• Task prompt:
Decide whether these statements agree with the text below on parental liability in Georgia, answering yes or no for each and quoting the exact words that settle it: (a) the additional liability for a child's willful or malicious conduct is meant to help control juvenile delinquency; (b) owning a vehicle is by itself enough to make parents liable for an accident their child causes with it; (c) the parents' car insurance usually covers the accident victims' losses.

- by Mary Montgomery
- in Divorce
Under Georgia law, parents can be held liable for their children’s actions under several circumstances. The state’s parental liability laws appear in Sections 51-2-2 and 51-2-3 of the Georgia Code. The main parental responsibility provision appears in Section 51-2-2:
“Every person shall be liable for torts committed by . . . his child . . . whether the same are committed by negligence or voluntarily.”
Section 51-2-3 imposes additional parental liability for a child’s “willful or malicious” conduct:
“Every parent . . . having the custody and control over a minor child . . . shall be liable in an amount not to exceed $10,000.00 plus court costs for the willful or malicious acts of the minor child. . . . This . . . shall be cumulative and shall not be restrictive of any remedies now available . . . for injuries or damages arising out of the acts, torts, or negligence of a minor child under the ‘family-purpose car doctrine,’ any statute, or common law in force and effect in this state.
In other words, in Georgia, parents are liable for their children’s acts to the same extent that they are liable for their own negligent and intentional infliction of personal injury or damage to property. In addition, parents can face up to $10,000 in additional liability (plus court costs) in cases involving a child’s willful or malicious conduct. As stated in subsection 51-2-3(c), this additional liability is intended to “aid in the control of juvenile delinquency, not to provide restorative compensation to victims,” and is not an absolute cap or exclusive remedy in cases involving harm intentionally caused by a child.
The “Family-Purpose Car Doctrine”
The “family-purpose car doctrine” referenced in Section 51-2-3 arises out of a court case decided in 2007. In Hicks v. Newman, the Georgia Court of Appeals held that, while parents’ mere ownership of a vehicle is not enough to establish liability in the event that their child causes an auto accident, parents can be held liable for injuries and property damage sustained in an accident where the vehicle involved is maintained for a “family purpose.” This requires proof of four factors:
- The parents own the vehicle (or have an interest in and control over the vehicle);
- The parents have made the vehicle available for family use;
- The child lives in the parents’ household;
- The child was driving with the parents’ permission or acquiescence.
Of course, in most cases, the parents’ automobile insurance policy will cover any losses that victims sustain in the accident and, if the child was not the only driver at fault in the accident, the other drivers’ and passengers’ financial recoveries should be limited accordingly. But if a child causes serious or life-threatening injuries that result in liability exceeding the parents’ insurance coverage, under the family-purpose car doctrine, the parents could be held fully responsible.

• Material shown:
Simulation summary

K3NbS4 in I-43m, cubic
functional: DFT-PBEsol
remark: without LO-TO splitting
ω_max(Γ): 414 cm⁻¹

Rb2Zn2OSe2 in C2/m, monoclinic, under uniaxial strain of +2% in the [100] direction
functional: r²SCAN+D3(BJ)
remark: without LO-TO splitting
ω_max(Γ): 634 cm⁻¹

Zn2LaPtGa in I4mm, tetragonal
functional: DFT-PBEsol
remark: without LO-TO splitting
ω_max(Γ): 220 cm⁻¹

Ir4NiAu in P4/mmm, tetragonal
functional: DFT (LDA)
remark: without LO-TO splitting
ω_max(Γ): 253 cm⁻¹

Cu4AgIn in C2/m, monoclinic, lattice fixed to that of Au4AgIn
functional: MACE-MPA-0 (machine-learned potential)
remark: without LO-TO splitting
ω_max(Γ): 126 cm⁻¹

InAu2Sb in Pm
functional: MACE-MPA-0 (machine-learned potential)
remark: without LO-TO splitting
ω_max(Γ): 125 cm⁻¹

In2Al2P3As in R3m, rhombohedral, (0001) biaxial strain, ε = -1.5%
functional: DFT-r2SCAN
remark: without LO-TO splitting
ω_max(Γ): 445 cm⁻¹

CsRbSrS2O8 in R3m, rhombohedral
functional: DFT-r2SCAN
remark: without LO-TO splitting
ω_max(Γ): 1161 cm⁻¹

• Reply:
(a) Yes. The text says this liability is intended to "aid in the control of juvenile delinquency."
(b) No. The text says that "mere ownership of a vehicle is not enough to establish liability."
(c) Yes. The text says that "in most cases, the parents’ automobile insurance policy will cover any losses that victims sustain in the accident."